Training of Convolutional Neural Networks for Image Classification with Fully Decoupled Extended Kalman Filter

Abstract

First-order algorithms have long dominated the training of deep neural networks, excelling in tasks like image classification and natural language processing. Now there is a compelling opportunity to explore alternatives that could outperform current state-of-the-art results. From the estimation theory, the Extended Kalman Filter (EKF) arose as a viable alternative and has shown advantages over backpropagation methods. Current computational advances offer the opportunity to review algorithms derived from the EKF, almost excluded from the training of convolutional neural networks. This article revisits an approach of the EKF with decoupling and it brings the Fully Decoupled Extended Kalman Filter (FDEKF) for training convolutional neural networks in image classification tasks.

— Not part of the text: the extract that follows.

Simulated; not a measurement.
{"formula": "CePd2Ga2", "space_group": "P4/nmm", "property": "surface energy and work function", "of": {"face": "(0 0 1)", "terminations": ["Ga, with 2 Pd at 1.28 Å beneath it as cut", "Ce, with Pd at 1.20 Å beneath it as cut"]}, "method": {"name": "r²SCAN on a slab", "program": "dft"}, "notes": ["The cut breaks 21.1 Ce–Ga (3.34 Å), 21.1 Ce–Pd (3.37 Å) and 5.3 Pd–Ga (2.49 Å) bonds per nm², for the two new faces together.", "The slab's two sides differ, so its energy and stress are their means, and any pair of numbers is in the order of the terminations.", "The slab is bare and stoichiometric. A learned potential (PET-OMat) chose its cut and starting positions, from which r²SCAN relaxed it, with its middle held.", "The remaining notes are on the crystal's structure and ground state.", "r²SCAN leaves the 4f electron of trivalent Ce at the Fermi level, which can make an insulator a metal. A partly filled 4f shell has several states in r²SCAN, and a calculation can end in one that is up to 0.1 eV per atom above the lowest.", "r²SCAN can give a metal moments that are too large, or that the real one lacks, and can choose the wrong order."], "caution": "Some of these results are doubtful; see the notes after them.", "values": {"mean_surface_energy_J_per_m2": null, "work_function_eV": null}, "structure": {"origin_choice": 2, "cell": {"a": 4.349, "c": 10.18}, "sites": [["Ce", "2c", 0.25, 0.25, 0.2525], ["Pd", "2a", 0.75, 0.25, 0], ["Pd", "2c", 0.25, 0.25, 0.63], ["Ga", "2b", 0.75, 0.25, 0.5], ["Ga", "2c", 0.25, 0.25, 0.8742]], "relaxed_in": "r²SCAN", "starting_structure": "a calculated one from the Materials Project", "slab": {"atoms": 20, "thickness_A": 20.4, "surface_cell": {"a": 4.35, "b": 4.35, "gamma": 90.0}}}, "ground_state": {"method": "r²SCAN", "program": "dft", "energy_above_hull_meV_per_atom": 7, "magnetic_order": "antiferromagnetic", "kind_of_order_is_decided_in_this_method": false}, "notes_on_the_results": {"notes": ["Those differ slightly, which adds to the error of any difference between the runs, and can by itself fail a check.", "The slab, or the cell that it's set against, may not have kept the crystal's state of spins and orbitals. So its figures are unreliable, and none is given as a value.", "The remaining notes are on the crystal's structure and ground state.", "The crystal lies 7 meV per atom above another structure of this formula, one from the Materials Project in space group P4/nmm, which starts out like this one and relaxes to a lower minimum.", "The magnetic order is undecided, since the lowest states are too close to rank with confidence."], "on_the_method": {"known_error": "None applies, since it gives no value."}}, "run_times": {"this_property": ["The learned potential PET-OMat, first guess at the structure, which DFT may not use (20 atoms): 7 s on 4 vCPUs (AMD EPYC).", "The learned potential PET-OMat, screening and relaxations of candidate slabs, 3 runs (at most 96 atoms): from 41 s (1 face) to 2.7 min (9 faces) on 16 vCPUs, summing to 4.3 min.", "r²SCAN relaxation in a fixed cell, with its SCF unconverged (80 atoms, 12 k-points, spin-polarised, cell with vacuum): 38 min on 32 vCPUs (Intel Xeon).", "r²SCAN relaxation in a fixed cell, with its SCF unconverged (40 atoms, 36 k-points, spin-polarised, cell with vacuum): 41 min on 16 vCPUs (Intel Xeon).", "r²SCAN relaxation in a fixed cell, out of memory (80 atoms, 12 k-points, spin-polarised, cell with vacuum): 7 s on 32 vCPUs (Intel Xeon).", "r²SCAN relaxation in a fixed cell, 2 runs (spin-polarised, cell with vacuum): 2.4 h (40 atoms, 36 k-points, 4 steps) and 2.5 h (80 atoms, 12 k-points, 7 steps) on 32 vCPUs (Intel Xeon).", "r²SCAN relaxation in a fixed cell, 2 runs (spin-polarised, cell with vacuum): 9.4 min (20 atoms, 81 k-points, 4 steps) and 88 min (60 atoms, 18 k-points, 7 steps) on 16 vCPUs (Intel Xeon).", "r²SCAN single point, with its SCF unconverged, 2 runs (80 atoms, 27 k-points, spin-polarised, cell with vacuum): 2.0 to 2.8 h each on 32 vCPUs (Intel Xeon).", "r²SCAN single point, with its SCF unconverged (40 atoms, 81 k-points, spin-polarised, cell with vacuum): 76 min on 16 vCPUs (Intel Xeon).", "r²SCAN single point, out of memory (80 atoms, 27 k-points, spin-polarised, cell with vacuum): 4 s on 32 vCPUs (Intel Xeon).", "r²SCAN single point, 4 runs (spin-polarised): from 1.8 min (20 atoms, 676 k-points) to 83 min (20 atoms, 169 k-points, cell with vacuum) on 16 vCPUs, summing to 1.7 h.", "r²SCAN single point (40 atoms, 81 k-points, spin-polarised, cell with vacuum): 2.8 h on 32 vCPUs (Intel Xeon).", "r²SCAN single point (60 atoms, 39 k-points, spin-polarised, cell with vacuum): 4.5 min on 16 vCPUs (Intel Xeon).", "Together these used 508 vCPU-hours.", "These runs were for 4 cuts of its faces together."]}}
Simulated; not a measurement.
{"formula": "Sr2SeAt2", "space_group": "P-3m1", "property": "refractive index and optical absorption", "method": {"name": "r²SCAN with spin–orbit coupling, by independent particles, with the shift that would give HSE06's gap without the coupling, and without excitons, local fields or phonons", "program": "dft", "known_error": "In our tests it missed 15 measured gaps of compounds of Tl, Pb or Bi by 0.4 eV on average, mostly too low, and eight refractive indices were 4% too high."}, "notes": ["Each transition is smeared by 0.1 eV, which limits how well an onset is placed.", "Local fields would lower the index and the absorption most for light polarised perpendicular to its layers. In our tests on four layered semiconductors, that index less the one within the layers was 0.2 to 0.6 too high, so a large birefringence may be half the real one, and a small one many times too small or of the wrong sign.", "The remaining notes are on the crystal's structure and ground state.", "Nearly all the compounds of At from which the hull is built are copies of like elements' compounds, so a missing competing phase is likelier than usual.", "Spin–orbit coupling, left out unless a result names it, is strong in At. In our r²SCAN tests it raised four astatides' formation energies by 0.2 eV per At atom, lowered KAtF₄'s by as much, and narrowed the astatides' gaps by up to 0.9 eV.", "The gap in r²SCAN+rVV10 is typically 20 to 30% too narrow, by our tests.", "With spin–orbit coupling a gap in r²SCAN+rVV10 is usually too narrow, so it needn't be nearer the real one than the gap without."], "structure": {"cell": {"a": 4.58, "c": 11.039}, "sites": [["Sr", "2d", "1/3", "2/3", 0.1585], ["Se", "1a", 0, 0, 0], ["At", "2d", "1/3", "2/3", 0.6571]], "relaxed_in": "r²SCAN+rVV10", "starting_structure": "a guess, made by putting other elements into another crystal's structure, with its cell estimated from like compounds, by learned potentials and a fit to DFT's volumes"}, "values": {"refractive_index_at_long_wavelengths": 2.14, "electronic_permittivity": 4.56, "refractive_index_at_589_nm": 2.26, "refractive_index_at_589_nm_by_polarisation": {"across c": 2.26, "along c": 2.27}, "birefringence_at_long_wavelengths": 0.012, "birefringence_at_589_nm": 0.017, "abbe_number": 11, "onset_of_direct_absorption_at_1_per_μm_eV": 3.04, "onset_above_band_gap_eV": 0.42, "onset_of_direct_absorption_at_10_per_μm_eV": 3.37, "direct_absorption_at_589_nm_per_μm": 0, "efficiency_of_an_ideal_solar_cell_0.5_μm_thick_by_direct_absorption_percent": 3.8}, "ground_state": {"method": "r²SCAN+rVV10", "program": "dft", "energy_above_hull_meV_per_atom": 20, "magnetic_order": "none"}, "notes_on_the_results": {"notes": ["Every transition is moved up by 0.23 eV, which without the coupling would make the least direct gap 3.71 eV, as in HSE06. The coupling narrows r²SCAN's least direct gap by 0.78 eV, to 2.71 eV, which the shift makes 2.94 eV. It narrows r²SCAN's band gap by 0.79 eV, and the same change turns the 3.41 eV in HSE06 into 2.62 eV.", "The polarisations' onsets lie close together: their spread, from where one reaches 1 per μm to where all do, is 0.06 eV.", "Up to 10 eV, the mean ε₂, smoothed by 0.1 eV, has a peak of 6.1 at 6.7 eV.", "Sunlight (AM1.5G) offers 4.8 mA/cm² above the band gap of 2.62 eV, of which a film 500 nm thick on a mirror, with no reflection at its front, absorbs 1.8 by direct transitions. With only the radiative loss of a perfect absorber with that gap, a film's efficiency would be 3.8%. With so indirect a gap a real film also absorbs with a phonon's help, as silicon does, and could be far more efficient.", "Without the coupling, by the same functional and shift, absorption would reach 1 per μm at 3.71 eV, which is 0.30 eV above its band gap of 3.41 eV; the index at 589 nm would be 2.20; the Abbe number would be 15.0; a film's efficiency would be 0.4%."]}, "run_times": {"this_property": ["r²SCAN single point, 2 runs (5 atoms): 7 s (50 k-points) and 14 s (243 k-points) on 4 vCPUs (Intel Xeon).", "r²SCAN single point with band energies, 3 runs (5 atoms, 50 k-points): from 6 s (bands at 11 k-points) to 15 s (bands at 52 k-points) on 4 vCPUs (Intel Xeon), summing to 30 s.", "HSE06 single point with band energies (5 atoms, 50 k-points, bands at 3 k-points): 22 s on 16 vCPUs (Intel Xeon).", "r²SCAN+SOC single point with band energies (5 atoms, 50 k-points, with a search for the band edges over many further k-points): 84 s on 16 vCPUs (Intel Xeon).", "r²SCAN+SOC single point with independent-particle optics (5 atoms, 144 k-points, 9,216-point k-mesh for the optics, 90 empty bands): 26 min on 32 vCPUs (Intel Xeon).", "r²SCAN single point with independent-particle optics (5 atoms, 144 k-points, 9,216-point k-mesh for the optics, 45 empty bands): 4.4 min on 16 vCPUs (Intel Xeon).", "r²SCAN single point with independent-particle optics (5 atoms, 72 k-points, 45 empty bands, k·p interpolation between the k-points): 4.7 min on 4 vCPUs (Intel Xeon).", "Together these used 16 vCPU-hours."]}}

The FDEKF is a second-order algorithm with some advantages over the first-order algorithms, so it can lead to faster convergence and higher accuracy, due to a higher probability of finding the global optimum. In this research, experiments are conducted on well-known datasets that include Fashion, Sports, and Handwritten Digits images. The FDEKF shows faster convergence compared to other algorithms such as the popular Adam optimizer, the sKAdam algorithm, and the reduced extended Kalman filter. Finally, motivated by the finding of the highest accuracy of FDEKF with images of natural scenes, we show its effectiveness in another experiment focused on outdoor terrain recognition.